World-famous firefighter Paul Neal "Red" Adair (1915-2004) was born on this day in Houston, Texas. The inspiration for John Wayne's character in the 1968 action film Hellfighters, Adair is best known for putting out the flames set by Saddam Hussein that clouded Kuwait following the Gulf War.
"Kuwait was easy," Adair once explained confidently. "We put all the fires out with water, just went from one to the next."
The famed capper of out-of-control fires fought his first oil blaze in 1938 and built his international legend by putting out the 1962 Devil's Cigarette Lighter fire--a 450-foot pillar of flame--in the Sahara Desert.

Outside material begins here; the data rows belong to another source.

Calculated properties

DFT-r2SCAN run on Ni2Hf0.25Ta0.75Al (Fm-3m), substitutionally disordered alloy finished: formation energy per atom = -0.52 eV atom⁻¹
DFT-r2SCAN run on Mn0.233Sc0.767Ni (Pm-3m), substitutionally disordered alloy finished: mean absolute spin magnetic moment within Mn atomic spheres = 3.86 Bohr magnetons, mean absolute spin magnetic moment within Ni atomic spheres = 0.30 Bohr magnetons
DD-RSH-CAM run on CaMg2N2 (P-3m1), Ca on Mg's site finished: charge-state transition level (0/+) referenced to the VBM = 0.42 eV, charge-state transition level (0/+) under the CBM = 3.25 eV
DFT-r2SCAN run on Cd2OS (110) (I-42d), top layer Cd, then OS finished: surface energy = 0.63 J/m²
r²SCAN with HSE06 band edges run on Al2MoO6 (P42/mnm), Ni_Mo, under the most favorable growth conditions for the defect (remark: further charges may be stable) finished: formation energy at the VBM for charge state -1 = 5.03 eV, formation energy at the VBM for charge state -2 = 6.18 eV
DFT-r2SCAN run on Cu3Sn (111) (Pm-3m), top layer Cu3Sn, then Cu3Sn finished: mean of the two principal surface stresses (tension positive) = 3.2 N/m
r²SCAN with HSE06 band edges run on InAl7N8 (Cm), N_In, chemical potential limit: equilibrium with host decomposition phases finished: formation energy at the VBM for charge state +2 = 3.14 eV, formation energy at the VBM for charge state +1 = 4.36 eV, formation energy at the VBM for charge state 0 = 6.79 eV, formation energy at the VBM for charge state -1 = 9.40 eV, formation energy at the VBM for charge state -2 = 13.16 eV
DFT-HSE06 run on PtIn6Ge2O9 (Fm-3m), In_Pt finished: charge-state transition level (-/0) referenced to the VBM = 1.95 eV, charge-state transition level (-/0) under the CBM = 0.60 eV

Computed values

- VNiB (Pnma): DFT-r2SCAN B_0 280 GPa
- AgTe₅ (Cmcm): r2SCAN+D4 B_0 50 GPa
- ordered Sc₀.₂₅Al₀.₇₅N (Pmn2₁): DFT-r2SCAN B_0 191 GPa
- ZrMoO₄ (I4₁/amd): r2SCAN+U B_0 271 GPa
- Cu₃MgCdIn₃Si₄S₁₆ (Pc): DFT-r2SCAN B_0 39 GPa
- Rb₄Y₂CdHfO₈ (Cmce): r2SCAN+rVV10 B_0 94 GPa
- germanium arsenide (C2/m): DFT-r2SCAN B_0 23 GPa
- CaAuAs (P6₃/mmc): DFT-r2SCAN B_0 69 GPa
- Sr₃HfTiGeO₉ (P3m1): DFT-r2SCAN B_0 184 GPa
- Lu₄Mn₄B₁₃C₃ (Pm): DFT-r2SCAN B_0 211 GPa
- Ta5Ge3B (P63/mcm): DFT-r2SCAN B_0 218 GPa
- Cr5Se8 (C2/m): DFT-r2SCAN B_0 42 GPa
Simulation summary

NiAs-type beryllium telluride, at 5 GPa
functional: SCAN
density of states within about 0.2 eV of the Fermi level: 0.148 states/eV per atom

MoNb₅ (P4/mmm, No. 123), +1.8% shear strain between [001] and [110]
functional: r²SCAN
density of states within about 0.2 eV of the Fermi level: 1.143 states/eV per atom
energy relative to the unstrained cell: 0.164 meV/atom
shear stress: 0.328 GPa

Computed values

[HSE06] Ga₃AlBa₂O₈ (P1, triclinic): bulk modulus B0 = 79 GPa
[PBEsol] Bi₂Li₂RbK₃ (Pm, monoclinic): bulk modulus B0 = 14 GPa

Computed values

CsRbHfF₆ (space group P3m1) / vdW-DF-C09 / cell volume per atom: 17.2 A^3/atom
SiGe (space group Imm2), (110) surface, 6.9 Å film, hydrogen-capped / DFT-LDA / IP: 4.43 eV
TiNbAlC (space group P-3m1), neutral interstitial C, 32-atom cell / r²SCAN / density of states N(E) averaged over approximately EF ± 0.4 eV: 0.357 states/eV per atom
wurtzite aluminum nitride, neutral vacancy on the N sublattice, 36-atom cell / RPBE / net magnetic moment of the simulation cell (spin only): 1 Bohr magnetons / largest atomic spin magnetic moment: 0.166 Bohr magnetons
2-manganese tetraphosphide(010) slab (space group P-1), 10.8 Å film / MACE-MPA-0 (machine-learned potential) / surface formation energy: 0.76 J m-2
Cu₃Ni(111) slab (space group Pm-3m), 6.1 Å film / GGA-PBEsol / nearest-neighbor distance averaged over all atoms: 2.477 Å / z_max − z_min of the slab's atomic positions: 4.066 Å / shortest nearest-neighbor distance: 2.456 Å
cubic boron arsenide(110) slab (space group F-43m), 5.1 Å film / GGA-PBEsol / work function Φ: 5.51 eV
Ta₂NbC₃(10-10) slab (space group P-3m1), 8.2 Å film / r²SCAN / density of states N(E) averaged over approximately EF ± 0.2 eV: 0.312 states/eV per atom
Li₈PbO₆ (octalithium plumbate) (space group R-3), neutral vacancy on the Li sublattice (3-fold site), 30-atom cell / vdW-DF-cx / calculated E_LUMO − E_HOMO: 0.000 eV
LuBi2O4Cl (space group P4/mmm), Ti substituting for Bi, 12.5% Ti / GGA-PBE / lattice parameter a: 3.837 Å / unit cell dimension c: 8.968 Å / doped-site bond distance d_avg, averaged over the 4 nearest neighbours: 1.938 Å / change in average atomic volume: -1.583 %
Al₂NP (space group R3m), Si replacing Al (4-fold site), 7.14% Si / r2SCAN+D4 / calculated E_LUMO − E_HOMO: 0.000 eV
InSbSeTe2 (space group R3m) / HSE06@PBE (remark: doubtful: the step to a band edge, which was taken from another method's bands, may not hold here) / calculated electronic band gap: 0.18 eV
YAl2N3 (space group Pmmm) / DFT-LDA (remark: doubtful: it includes the strain energy of another functional's geometry) / ΔEf: -1.45 eV atom⁻¹
Ga5As4Sb (space group Cm) / HSE06@PBE / calculated electronic band gap: 0.94 eV
TiGeSi (space group Fdd2), (110) surface, 10.6 Å film / optB86b-vdW / density of states N(E) averaged over approximately EF ± 0.2 eV: 0.506 states/eV per atom
SnS2 (space group I41/amd), Sb substituting for Sn, 1 in 8 / PW91 (remark: doubtful: it includes the strain energy of another functional's geometry) / substitution energy: 0.92 eV
CdZnSnGeO₆ (space group R3), neutral vacancy on the Ge sublattice, 40-atom cell / PBE+D3(BJ) / net magnetic moment of the simulation cell (spin only): 4 Bohr magnetons / largest atomic spin magnetic moment: 0.448 Bohr magnetons
KNaTe (space group Pnma) / GGA-PBEsol / cell volume per atom: 33.0 A^3/atom; vs lab value: volume 33.78 Å³/atom (diffraction)
AgCuAl₂O₄ (space group P-6m2), N replacing O (next to 3 Al and 1 Cu), 1 in 16 / GGA-PBE / net magnetic moment of the simulation cell (spin only): 1.005 Bohr magnetons / largest atomic spin magnetic moment: 0.232 Bohr magnetons
Al₄HfZrC₅ (space group R3m), neutral vacancy on the Al sublattice (site 1 of 4), 33-atom cell, from the pure elements / TPSS (remark: doubtful: it includes the strain energy of another functional's geometry) / formation enthalpy: 5.77 eV
SnGeSi₂O₈ (space group Pm) / HSE / calculated largest Eg near the Fermi energy: 4.304 eV / calculated E_LUMO − E_HOMO: 4.304 eV
PtPdSi₂ (space group Pmc2₁) / MACE-MPA-0 (machine-learned potential) / Hill shear modulus: 62.73 GPa / polycrystalline Young's modulus (Hill): 167.2 GPa
Ti₂N₂FBr, neutral vacancy on the Ti sublattice (4-fold site) in a sheet, 24-atom cell / DFT-LDA (remark: doubtful) / CBM depth below vacuum: 7.59 eV
NiAs-type chromium monotelluride(11-20) slab, 6.2 Å film / PET-OMat-S (machine-learned potential) / surface formation energy: 0.49 J m-2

"It scares you: all the noise, the rattling, the shaking," Adair said. "But the look on everybody's face when you're finished and packing, it's the best smile in the world; and there's nobody hurt, and the well's under control."

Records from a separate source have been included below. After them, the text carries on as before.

gas-phase dissociation Ni(CO)3(PMe3) → Ni(CO)2(PMe3) + CO / PBE0-D3(BJ)//ωB97X-D3(BJ) (remark: not checked against measurements) / BDE at 0 K 1.31 eV
*CH3CH(CH3)NCHC → *CH3C(CH3)NCHC + *H on CoSi2(111) (Si-terminated) / optB88-vdW//rev-vdW-DF2 (remark: not checked against measurements) / reaction energy for separately adsorbed reactants and products 0.46 eV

Computed values

thermal (plasma-free) ALD of Ru on Ru(10-15), Ru(Me-amd)2(CO)2 + CH3OH chemistry (doses: 10 Pa for 2 s then 100 Pa for 10 s, with 5 s purges, Me-amd: N,N'-dimethylacetamidinate) was studied in a mean-field microkinetic model on RPBE//rev-vdW-DF2 (worse than guessing on published processes) (remark: this model missed its lab check; every site acts as a step edge in the model; the precursor already loosens a ligand as it lands; the model has no sink for the precursor's carbon, so any that stays limits growth; no growth of Ru, with solid C favoured; that may be false, as this functional puts deposition too far uphill; not yet steady), where its net areal density of Ru atoms added per cycle at 100 °C equals 0.068 atoms/nm².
Computed values

CsCuMoTe4 (I-4) (temperature: 300) was studied in HSE06, where its lattice thermal conductivity along c at 300 K by the Boltzmann equation in HSE06 equals 1.01 W/(m K).

the (20-21) AgPbSc<sub>6</sub> surface (P-6m2) was studied in r2SCAN, where its surface energy equals 1.1 J/m².

Bi<sub>4</sub>CsInZr<sub>3</sub> (P6/mmm) was studied in r²SCAN+rVV10, where its bulk modulus equals 27 GPa.

CdLi<sub>2</sub>S<sub>4</sub>Si (Pmn2<sub>1</sub>) was studied in r2SCAN, where its energy of formation equals -1.1 eV per atom.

First-principles data

We ran HSE06@PBE on tetragonal CdTeMoO6 in P-421m and found that its computed band gap is 4.52 eV. When it is measured, the band gap is 3.59 eV (tetragonal).
We ran HSE06 on tetragonal NaRbSn2I6 in P4/mmm and found that its computed band gap is 0.95 eV.
We ran PET-OMat-S (machine-learned potential) on orthorhombic iron(III) vanadate in Cmmm and found that its shear modulus (Hill average) is 86.87 GPa and its Young's modulus (Hill average) is 222.6 GPa.
When rock-salt zirconium(III) nitride in Fm-3m is calculated with vdW-DF-cx, the density of states within about 0.2 eV of the Fermi level is 0.327 states/eV per atom and the mean Fermi velocity is 10.42 10⁵ m/s.
We ran rev-vdW-DF2 on tetragonal SnGeO2 in P4/nmm and found that its volume is 16.0 Å³/atom.
We ran GFN1-xTB (tight binding) on B2NP in R3m (+0.8% biaxial strain in the (11-20) plane) and found that its energy relative to the unstrained cell is 1.919 meV/atom and its mean in-plane stress, positive in tension is 4.219 GPa.
When SnZn2O3 in Cmc21 is calculated with PBE, the volume is 14.2 Å³/atom.
When YSc4N5 in I4/m is calculated with PBEsol (remark: without LO-TO splitting), the highest zone-center phonon is 566 cm-1.
We ran PET-OMat-S (machine-learned potential) on PbSi4C5 in R3m (remark: without LO-TO splitting) and found that its highest zone-center phonon is 899 cm-1.
We ran PBEsol on GaAlSe3 in Cm and found that its mean distance from the Se site to its first shell of neighbours is 2.522 Å.
When zinc-blende gallium monoarsenide (shear strain of +4.5% between the [110] and [001] directions) is calculated with r2SCAN+D3(BJ), the energy relative to the unstrained cell is 8.625 meV/atom and the shear stress is 2.736 GPa.
We ran RPBE on hexagonal tantalum monophosphide in P-6m2 and found that its volume is 16.1 Å³/atom.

The incredible inferno had been burning for six months, fueled by millions of cubic feet of gas daily. Many considered that accomplishment superhuman.

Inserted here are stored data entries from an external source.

DFT results

mBJ run on LiScAuGa [F-43m] finished: electron effective mass = 0.95 m_e
HSE06 run on RbCsAuBi [Ama2] finished: electron effective mass = 0.21 m_e
LDA run on TiSi₂C₃ [P3m1, No. 156] (remark: doubtful) finished: electron effective mass = 1.01 m_e
HLE17 run on InSbO₃ [R3m, No. 160] finished: electron effective mass = 0.47 m_e
AM05 run on Ga4AlSb5 [I-4m2] (remark: doubtful: the gap is so narrow that the bands may be inverted) finished: electron effective mass = 0.02 m_e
[PET-MAD-S 1.6 (machine-learned potential)] TaNbP₂ (Imm2), Si on the P site (SiP) (next to 4 Nb and 2 Ta), 1 in 18: ΔE_sub = 1.29 eV
[DFT (LDA)] TiMoS₄ (P6̄m2), N on the S site (NS) (next to 3 Ti), 1 in 16 (remark: doubtful: it includes the strain energy of another functional's geometry): ΔE_sub = 0.47 eV
[DFT-PBE] Ga₁₃Ge₂ (R3̄m), N on the Ga site (NGa) (next to 2 Ge), 1 in 26 (remark: doubtful): ΔE_sub = 1.41 eV
[DFT (LDA)] WO₃ (Pmmn), Nb on the W site (NbW), under -1% of biaxial strain in the (100) plane, 1 in 8 (remark: doubtful: it includes the strain energy of another functional's geometry): ΔE_sub = 0.67 eV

First-principles data

At the r2SCAN+U level, PbCrO3 (Pm-3m, No. 221) shows a mean atomic volume of 11.4 Å³ per atom.
According to DFT-r2SCAN, HfAgAu2 (Fm-3m, No. 225) has a mean atomic volume of 18.1 Å³ per atom.
According to r2SCAN+rVV10, C12H7CuN6O2 (P21) has a mean atomic volume of 11.3 Å³ per atom.
At the DFT-r2SCAN level, HfTi2C (R-3m, No. 166) shows a mean atomic volume of 15.4 Å³ per atom.
According to DFT-r2SCAN, Ba8Sb (I4/mmm, No. 139) has a mean atomic volume of 57.0 Å³ per atom.
According to r2SCAN+rVV10, CdUO2(TeO3)2 (C2/m, No. 12) has a mean atomic volume of 15.3 Å³ per atom.
At the DFT-r2SCAN level, V5Ru2 (C2/m, No. 12) shows a mean atomic volume of 13.2 Å³ per atom.
According to r2SCAN+rVV10, Rb4CeAc3S8 (R-3m, No. 166) has a mean atomic volume of 31.8 Å³ per atom.
At the DFT-r2SCAN level, FePd6Sb (P4/mmm, No. 123) shows a mean atomic volume of 15.3 Å³ per atom.
At the DFT-r2SCAN level, Cs2KMn(CN)6 (P21/c, No. 14) shows a mean atomic volume of 22.1 Å³ per atom. As measured, it has a volume of 22.13 Å³/atom (293 K, diffraction).
According to DFT-r2SCAN, V2MnFe (Fm-3m, No. 225) has a mean atomic volume of 13.2 Å³ per atom.
According to DFT-r2SCAN, YMg4In2 (P42/mnm, No. 136) has a mean atomic volume of 24.1 Å³ per atom.
According to r2SCAN+rVV10, Ba2CuAsP (Cmc21, No. 36) has a mean atomic volume of 29.2 Å³ per atom.
At the DFT-r2SCAN level, SrRhAl3 (P4/nmm, No. 129) shows a mean atomic volume of 20.7 Å³ per atom.
At the DFT-r2SCAN level, La2Pt4B (P21/m, No. 11) shows a mean atomic volume of 20.3 Å³ per atom.
At the r2SCAN+rVV10 level, LaEuTe4 (P4mm, No. 99) shows a mean atomic volume of 31.4 Å³ per atom.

First-principles data

compound; system; functional; remark; result
α-cristobalite SiO2(101) surface with a single-silanol density of 4.9 nm⁻²; "reaction O-Si(nPr)(OMe)2* + H2O → O-Si(OH)(OMe)2* + C3H8 (co-reactant's ligand exchange; following O-H* + Si(nPr)(OMe)3 → O-Si(nPr)(OMe)2* + MeOH; the grafted Si is bonded to one O of the surface), 1.63 nm² slab cell"; RPBE//r2SCAN+rVV10; "r2SCAN+rVV10 missed its lab check on barriers; a higher saddle may lie on the way"; "energy barrier measured from the adsorbed state 2.34 eV; apparent activation energy (TS relative to the separated reactants) 2.10 eV; reverse barrier from the adsorbed products 3.06 eV"
clean Si(001)-2×1 with +1.5% in-plane biaxial strain; reaction SiH4(g) → SiH3* + H* (dissociative adsorption) at the two atoms of one dimer (bare Si and bare Si), 2.44 nm² slab cell; r2SCAN+rVV10; this method missed its lab check on barriers; "energy barrier measured from the adsorbed state 0.19 eV; apparent activation energy (TS relative to the separated reactants) -0.21 eV; reverse barrier 2.04 eV"
otherwise adsorbate-free Si(001)-(2×1) capped by one monolayer of Ge; "reaction GeH2* → Ge* + H2(g) (elimination from an adsorbed fragment; the group's H leaves with one of its own H atoms) bridging neighbouring atoms of two dimers in one row (Ge and Ge), 2.36 nm² slab cell"; HSE06-D3(BJ)//r2SCAN+rVV10; "not checked against measurements; other bonds change too; the surface rearranged as it relaxed"; "activation energy 1.19 eV; reverse barrier from the adsorbed products 0.98 eV"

"Danger," defined English dramatist George Chapman, "the spur of all great minds."
Credited with battling over 2,000 land and offshore oil well fires, Adair thrived off the heat and danger of his adventures. With his strong work ethic, the globe-trotting hero believed his word was his bond, loved living on the edge, and was greatly admired for his bravery in dousing burning oil wells and risking his life to save others.
"A man is a hero, not because he is braver than anyone else," observed philosopher Ralph Waldo Emerson, "but because he is brave for 10 minutes longer."